M/s Precision Company Ltd. (PCL) is in a business of making Fingertrips’ calculators. Fingertrips brand of calculators has the good reputation among students, office staff & college faculty for its quality & price. Its present market price is Rs.310 per calculator. Its unit cost structure is given as follows:

    Rs.
Direct material cost                                                                                    150
Direct Labour cost                                                                                       40
Variable overheads (including printing cost Rs.2 & packaging cost Rs.5)         40
Allocated fixed overheads                                                                             50

Total    280

PCL was started three years ago. A market research had estimated the demand for 180000 calculators annually. The PCL was set up with the installed capacity of 200000 calculators. But even after three years annual demand for Fingertrip calculators stood at 150000 units. CEO of PCL, Bharm Dharan, was concerned about its future prospects. In the meantime, he got the export order from Dutch Exim Ltd. (DEL), Netherlands, for 100000 calculators at Rs.260 per calculator.

DEL is in business of marketing stationery to schools & offices & has planned to start selling calculators as well. It will import Fingertrip calculators but put its own brand name & will also take care of packaging to suit local market requirements.

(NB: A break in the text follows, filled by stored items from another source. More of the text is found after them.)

Simulation summary

cubic europium difluoride, Y_{Eu} center, 25% Y by LDA → density of states within about 0.4 eV of the Fermi level 0.255 states/eV per atom, spin polarisation near the Fermi level 46.09 %, net spin moment of the cell 21.62 μB, largest spin moment on one atom 6.857 μB
InGa₂AlO₆ (No. 8), neutral Liᵢ center, 30-atom cell, from the pure elements by MACE-MPA-0 (machine-learned potential) → defect formation energy -0.64 eV
WMoS₂Te₂ (No. 187) by rev-vdW-DF2 (remark: doubtful) → shear modulus (Hill average) 23.13 GPa, Young's modulus (Hill average) 60.26 GPa, elastic constant C11 128.8 GPa, elastic constant C12 91.32 GPa, elastic constant C13 12.31 GPa, elastic constant C33 53.68 GPa
ordered PbSe₀.₅Te₀.₅ (No. 166), (112̄0) facet, 4.4 Å film by HSE06 → calculated smallest direct gap 1.931 eV; vs experiment: bulk PbSe0.5Te0.5 (alloy, Fm-3m): band gap = 0.3 eV (300 K, optical gap)
HfTiN (No. 65), (100) facet, 10.4 Å film by PBE → work function 2.95 eV
gallium(III) nitride, C_{N} center, 1 in 18 by PBEsol → lattice constant a 3.183 Å, lattice constant c 5.209 Å, mean distance from the doped site to its 4 nearest neighbours 1.952 Å, change in volume per atom 0.603 %
ordered Ge₀.₆₂₅Si₀.₃₇₅ (No. 156), neutral V_{Ge} center (site 2 of 5), 32-atom cell, Si-rich by r2SCAN (remark: doubtful: it includes the strain energy of another functional's geometry) → defect formation energy 3.64 eV
SrPd2Ge2 (I4/mmm), (100) surface, 6.6 Å film by r2SCAN → surface energy 0.98 J/m2
HfZrSe₂Te₂ (No. 10), S_{Te} center, 1 in 8 by r²SCAN+D3(BJ) → density of states within about 0.4 eV of the Fermi level 0.117 states/eV per atom
TaAl3, (100) film, about 8 Å thick, with Pd for the outermost Al by PBE → calculated band gap 0.00 eV
SrCaOsH₆ (No. 216), (110) facet, 10.4 Å film by HSE06@PBE → electron affinity 1.70 eV
HfTaC₂ (No. 166), neutral Ta_{Hf} center, 28-atom cell by PBE → density of states within about 0.4 eV of the Fermi level 0.278 states/eV per atom
beta-nickel monoaluminide, In_{Al} center, 1 in 16 by PET-OMAD-S (machine-learned potential) → substitution energy 1.43 eV
Y2Sc2InN5 (C2/m) by PET-OMat-S (machine-learned potential) → shear modulus (Hill average) 106.0 GPa, Young's modulus (Hill average) 262.0 GPa
cubic vacancy-ordered double perovskite rubidium hexaiodostannate by LDA → bulk modulus 17 GPa
W₂MoSi₆ (No. 21), (001) facet, 6.6 Å film by PET-OMat-S (machine-learned potential) → surface energy 1.82 J/m2
MoGeSi (I4mm), (110) surface, 11.5 Å film by revPBE → density of states within about 0.2 eV of the Fermi level 0.502 states/eV per atom
TiMoC₂ (No. 166), neutral Mo_{Ti} center, 28-atom cell, from the pure elements by PET-OMat-S (machine-learned potential) → defect formation energy 2.36 eV
YSc₂InN₄ (No. 119), neutral V_{N} center (next to 1 In, 3 Sc and 2 Y), 32-atom cell by PBE → mean outward shift of the defect site's first shell of neighbours 0.041 Å, largest shift of a host atom 0.187 Å
Ag₂NiSn (No. 31), (100) facet, 6.8 Å film by SevenNet-l3i5 (machine-learned potential) → surface energy 0.78 J/m2
ordered Ga₀.₅Al₁.₅O₃ (No. 146), neutral V_{Al} center (site 3 of 3), 40-atom cell, from the pure elements by MACE-MPA-0 (machine-learned potential) → defect formation energy 11.93 eV
NbSi₂C₃ (No. 156), neutral V_{Si} center (site 2 of 2), 24-atom cell, from the pure elements by MACE-MPA-0 (machine-learned potential) → defect formation energy 5.61 eV
Ag2Se (P212121), (100) surface, 9.0 Å film by HSE03 → calculated band gap 1.76 eV; vs experiment: bulk Ag2Se (P212121): band gap = 0.07 eV (approximate)
NbNiAl₂ (No. 119) by PBE → energy of formation -0.27 eV/atom
Al (Fm-3m), Si substituting for Al, 1 in 27 by r2SCAN (remark: doubtful: the k-mesh, or the interpolation on it, may be too coarse) → density of states within about 0.4 eV of the Fermi level 0.409 states/eV per atom
W₂ReO₉ (No. 65), neutral V_{O} center (site 3 of 4), 24-atom cell, from the pure elements by PBE → defect formation energy 4.13 eV
aluminum oxide chloride (No. 59) by HSE06@PBE → calculated smallest direct gap 7.629 eV
Pt3PdGe2Si2 (Pm), Al substituting for Ge (next to 2 Ge, 2 Pd and 4 Pt), 25% Al by PBE → density of states within about 0.4 eV of the Fermi level 0.249 states/eV per atom
PtSSe (No. 11), sheet, 2 layers by PBE → ionization energy 5.00 eV
zirconium orthosilicate (No. 216) by SevenNet-l3i5 (machine-learned potential) → energy of formation -2.98 eV/atom; vs experiment: ZrSiO4 (phase not stated): formation enthalpy = -2033.4 kJ/mol (298 K)
CsHClF (No. 46), O_{Cl} center, 1 in 8 by LDA (remark: doubtful: it includes the strain energy of another functional's geometry) → substitution energy 2.22 eV
1T-TaS2 (P-3m1), sheet, 4 layers by PBEsol → work function 5.19 eV; vs experiment: TaS2 (P-3m1): work function = 5.2 eV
Simulation summary

Formula & Symmetry & System & Functional & Remark & Result \\
\hline
Cd$_{2}$TaNbO$_{7}$ & Cm & - & HSE06 & - & absorption edge at α = 10 μm⁻¹ 5.029 eV; reflectance R at λ = 589 nm 10.43 %; optical constant n at 589 nm 1.954; optical extinction coefficient at a wavelength of 589 nm 0.000; optical constant n at 193 nm 2.263; optical extinction coefficient at a wavelength of 193 nm 0.695 \\
VHf$_{2}$TaC$_{4}$ & R$\bar{3}$m & - & LDA & doubtful: it includes the strain energy of another functional's geometry & formation energy -0.78 eV atom⁻¹ \\
Ag$_{3}$GaAl$_{2}$ & Pmmn & neutral Al vacancy (VAl), 24-atom cell & mBEEF & - & density of states N(E) averaged over approximately E$_{F}$ ± 0.4 eV 0.278 states/eV per atom \\
Ca$_{2}$YCu$_{2}$ & P4/mbm & Cu-site Co (CoCu), 1 in 12 & r2SCAN & - & unit-cell parameter a 7.434 Å; lattice constant c 4.489 Å; mean shortest interatomic distance from the doping site 2.413 Å; per-atom volume change ΔV/V$_{0}$ -0.934 % \\
Zr2TiSiO8 & Cmm2 & Bi substituting for Zr (site 1 of 2), 1 in 8 & AM05 & - & total magnetization of the cell 0.986 μB; largest local magnetic moment (spin contribution) 0.176 μB \\
(0001)-oriented lithium arsenide surface & P6$_{3}$/mmc & 15.6 Å film & PBEsol & - & conduction band minimum below the vacuum level 2.12 eV \\
In$_{5}$SnSe$_{6}$ & Cm & far pair & LDA & doubtful: the average over energy may be far from the value at the Fermi level itself, and can even change the other way & density of states N(E) averaged over approximately E$_{F}$ ± 0.4 eV 0.181 states/eV per atom \\
(100)-oriented Hf$_{5}$N$_{4}$ surface & I4/m & 7.1 Å film & BLYP & - & work function φ 2.00 eV \\
CrCo$_{8}$ & I4/mmm & - & r2SCAN & doubtful: the cells may be in different spin or electronic states, so their differences needn't come from the stated change & net magnetic moment μ 1.85 μ_B/atom \\
Zr$_{4}$GaSi & P4/mcc & - & r2SCAN & - & density of states N(E) averaged over approximately E$_{F}$ ± 0.4 eV 0.762 states/eV per atom \\
LaZn2GaAl & Imm2 & (100) surface, 10.5 Å film & r2SCAN & - & work function φ 3.88 eV \\
rhombohedral chromium(III) chloride & R$\bar{3}$ & 2D sheet, 1 layer & HSE06 & - & largest local magnetic moment (spin contribution) 3.005 μB \\
InGaAlN3 & P63mc & - & r2SCAN+rVV10 & - & calculated widest gap in the density of states around E$_{F}$ 1.314 eV; calculated energy of the lowest unoccupied state relative to the highest occupied state 1.314 eV \\
Sc$_{2}$CuS & - & (110) slab, about 10 Å thick (on the ordered crystal's own axes), with Lu for the outermost Sc & BEEF-vdW & - & density of states N(E) averaged over approximately E$_{F}$ ± 0.2 eV 0.749 states/eV per atom \\
Pd3AuZn4 & P4/mmm & Cu substituting for Au, 1 in 4 & GAM & doubtful: it includes the strain energy of another functional's geometry & substitutional energy 0.21 eV \\
ordered Cd$_{0.5}$Hg$_{0.5}$S & - & (100) slab, about 10 Å thick ({110} on the underlying cubic axes) & PBEsol & - & unit-cell parameter a 4.141 Å; lattice constant b 11.67 Å; nearest-neighbor distance averaged over all atoms 2.487 Å; thickness t measured between outermost atomic centres 8.632 Å \\
HfSnSSe$_{3}$ & Pm & - & MS-B86bl & - & calculated band gap 0.00 eV \\
(001)-oriented Ir$_{6}$NiGa$_{5}$ surface & Immm & 6.4 Å film & HSE06 & doubtful: it includes the strain energy of another functional's geometry & γ$_{surf}$ 1.83 J/m2 \\
PtPd & P$\bar{6}$m2 & neutral Pd vacancy (VPd), 36-atom cell & r2SCAN & - & average outward displacement of the defect's nearest neighbors -0.055 Å; greatest distance moved by any host atom 0.073 Å \\
MgCd2STe2 & Imm2 & (010) surface, 6.6 Å film & HSE06 & - & calculated band gap 2.55 eV \\
BaMgAu & P31m & neutral native Mg interstitial ($\mathrm{Mg_{i}}$), 27-atom cell & PBEsol & - & density of states N(E) averaged over approximately E$_{F}$ ± 0.4 eV 0.622 states/eV per atom \\
(110)-oriented Mg$_{4}$RhNi surface & P4/mmm & 8.8 Å film & HSE06 & doubtful & work function φ 3.96 eV \\
Fe$_{3}$Ir$_{3}$Co$_{8}$ & Cmmm & - & r2SCAN & - & V/N 12.0 A^3/atom \\
Hf6VSb2 & P31m & neutral Hf-on-Sb antisite, 27-atom cell, from the pure elements & MACE-MPA-0 (machine-learned potential) & - & E$_{f}$ 2.74 eV \\
CdSbP & C2 & - & HSE06 & - & shortest interatomic distance 2.205 Å \\
PrAlH6 & R-3m & (11-20) surface, 9.4 Å film & PBEsol & - & distance between the top and bottom atomic planes of the slab 8.619 Å; shortest interatomic distance 1.707 Å \\
Rb$_{2}$PdH$_{2}$ & I4/mmm & - & PBEsol & - & incompressibility 16 GPa \\
(010)-oriented Ag$_{3}$BrI$_{2}$ surface & Imm2 & 13.5 Å film & TASK & - & ionization potential 6.21 eV \\
CsRu2P2 & I4/mmm & - & HSE06 & - & calculated band gap 0.00 eV \\
V$_{2}$CrGaO$_{6}$ & R3 & vanadium-site Ni ($\mathrm{Ni_{V}}$) (site 1 of 2), 1 in 8 & r2SCAN+rVV10 & - & substitutional energy 2.95 eV \\
ordered Cd$_{0.75}$Zn$_{0.25}$Te & I$\bar{4}$2m & - & PBEsol & - & incompressibility 44 GPa \\
(11$\bar{2}$0)-oriented Nb$_{4}$InC$_{2}$Se surface & P$\bar{6}$m2 & 6.5 Å film & r2SCAN & - & γ$_{surf}$ 2.03 J/m2 \\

DFT results

Q: What does SevenNet-l3i5 (machine-learned potential) give for InGaAsP [I2₁2₁2₁]?
A: The mean atomic volume is 25.1 Å3/atom.

Experiment gives unstrained Ag3SbS3 (R3c) a volume of 21.91 Å³/atom (diffraction).
Q: What does LDA give for pyrargyrite (silver thioantimonite) (+2.4% biaxial strain in the (0001) plane)?
A: The mean atomic volume is 20.5 Å3/atom.

In experiments on Cd (P63/mmc), the volume is 21.59 Å³/atom (diffraction).
Task: estimate the PW91 result for hcp cadmium metal.
Answer: mean atomic volume 22.7 Å3/atom

Task: estimate the PBEsol result for VTiSi₂ [Cmmm] (+3% uniaxial strain along [001]).
Answer: mean atomic volume 13.4 Å3/atom

Q: What does PBE+U give for Ag6MnFe2O6 [C2/c]?
A: The mean atomic volume is 14.2 Å3/atom.

When Bi (R-3m) is measured, the volume is 34.99 Å³/atom (4 K, diffraction).
Q: What does PBE give for simple cubic bismuth?
A: The mean atomic volume is 35.1 Å3/atom.

Q: What does r2SCAN give for KIn2CP [P4mm]?
A: The mean atomic volume is 25.6 Å3/atom.

In experiments on NaPO3 (P21/c), the volume is 13.00 Å³/atom (diffraction).
Q: What does optB88-vdW give for NaPO3 [R3m]?
A: The mean atomic volume is 13.8 Å3/atom.

Task: estimate the r2SCAN result for In₃Ga₂AlSb₆ [Cm].
Answer: mean atomic volume 32.0 Å3/atom

As measured, PbSeO3 (P21/m) has a volume of 16.00 Å³/atom (diffraction).
Q: What does PBEsol give for PbSeO₃ (lead selenite) [P2₁/m]?
A: The mean atomic volume is 15.6 Å3/atom.

Q: What does PBEsol give for In₃GaSe₄ [Cmmm] (-1.5% uniaxial strain along [001])?
A: The mean atomic volume is 23.4 Å3/atom.

Task: estimate the PET-OMAD-S (machine-learned potential) result for KAgB₂H₈ [P3m1].
Answer: mean atomic volume 12.8 Å3/atom

Q: What does PET-OMat-S (machine-learned potential) give for Ta₃Ni₄ [R3̄]?
A: The mean atomic volume is 14.0 Å3/atom.

Q: What does PBEsol give for CdZnSSe [Pmm2]?
A: The mean atomic volume is 23.4 Å3/atom.

Q: What does r2SCAN give for Ni₄GeSi₃ [P2₁]?
A: The mean atomic volume is 12.2 Å3/atom.

Q: What does PET-OMat-S+D3(BJ) (machine-learned potential) give for ZnSiN₂ (zinc silicon nitride) [R3m]?
A: The mean atomic volume is 10.5 Å3/atom.

In experiments on unstrained Te (P3221), the volume is 33.77 Å³/atom (diffraction).
Q: What does PBE+D4 give for trigonal Te [P3121] (+2% biaxial strain in the (0001) plane)?
A: The mean atomic volume is 33.5 Å3/atom.

Experimentally, unstrained AgGaSe2 (I-42d) has a volume of 24.26 Å³/atom (diffraction).
Q: What does PBEsol give for chalcopyrite AgGaSe2 [I-42d] (-3.6% biaxial strain in the (001) plane)?
A: The mean atomic volume is 23.7 Å3/atom.

Q: What does PBE+D3(BJ) give for Ti₂SSeTe₂ [P3m1]?
A: The mean atomic volume is 22.4 Å3/atom.

Task: estimate the MACE-MPA-0 (machine-learned potential) result for HfTaSi₂ [Pmm2] (at 2.5 GPa).
Answer: mean atomic volume 16.3 Å3/atom

In the lab, InP (F-43m) shows a volume of 25.41 Å³/atom (diffraction).
Task: estimate the PET-OMat-S (machine-learned potential) result for zincblende indium(III) phosphide.
Answer: mean atomic volume 26.5 Å3/atom

As measured, unstrained MnNi3 (Pm-3m) has a volume of 11.60 Å³/atom (diffraction).
Task: estimate the MEAM (force field) result for MnNi₃ [P4/mmm] (-0.8% uniaxial strain along [001]).
Answer: mean atomic volume 11.3 Å3/atom

Task: estimate the optB86b-vdW result for HfZr₃O₈ [Cmmm].
Answer: mean atomic volume 10.9 Å3/atom

Task: estimate the PET-OMat-S (machine-learned potential) result for Si2GeO6 [C222] (+1.6% uniaxial strain along [100]).
Answer: mean atomic volume 15.0 Å3/atom

Task: estimate the PBE result for Cd₄HfSnO₈ [P2/m] (at 7.5 GPa).
Answer: mean atomic volume 12.7 Å3/atom

Q: What does PET-OMAD-S (machine-learned potential) give for Ta4NbVN6 [P-6] (at 7.5 GPa)?
A: The mean atomic volume is 10.6 Å3/atom.

Experimentally, unstrained Rb2SnI6 (Fm-3m) has a volume of 43.36 Å³/atom (diffraction).
Q: What does PBE give for cubic vacancy-ordered double perovskite rubidium hexaiodostannate (-1.2% biaxial strain in the (001) plane)?
A: The mean atomic volume is 46.1 Å3/atom.

Task: estimate the LDA result for CsTlBrF₂ [Imm2].
Answer: mean atomic volume 25.0 Å3/atom

Q: What does PET-OMat-S (machine-learned potential) give for PdAu₂ [Cmcm]?
A: The mean atomic volume is 17.0 Å3/atom.

Task: estimate the PBE result for Sn₃SiSe₈ [Immm].
Answer: mean atomic volume 27.2 Å3/atom

Experiment gives As (Cmce) at ambient pressure a volume of 22.43 Å³/atom (diffraction).
Q: What does LDA give for orthorhombic arsenic (at 2 GPa)?
A: The mean atomic volume is 20.5 Å3/atom.

Task: estimate the PBEsol result for K₄InTaCl₁₂ [R3̄m] (+1.5% biaxial strain in the (0001) plane).
Answer: mean atomic volume 28.6 Å3/atom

Initially, it is one-year contract renewable depending on market conditions.

The CEO of PCL is interested in the order as it will help in utilizing spare capacity of 50000 units. The marketing manager of PCL, Sonal agarwal, supports proposal as the calculator will be sold in Netherlands under a different brand name, & the sale of Fingertrip calculator in the local market will not be adversely affected.

According to John Mathew, production manager, to increase production capacity of 50000 units, a new machine, similar to the one being presently used, will have to be acquired. Two alternative machines are available in the market. First machine could be leased at the annual cost of Rs.25 Lakh. Maintenance cost per year is estimated to be Rs.2 lakh. Second machine uses latest technology. It can be leased at the yearly rental of Rs.30 lakhs. Though, maintenance cost will be 1.5 lakh per year. The new technology based machine will also reduce the labour cost & variable overhead cost by Rs.5 & Rs.2 per calculator respectively.

CEO asks the finance manager to perform a financial analysis of the alternatives.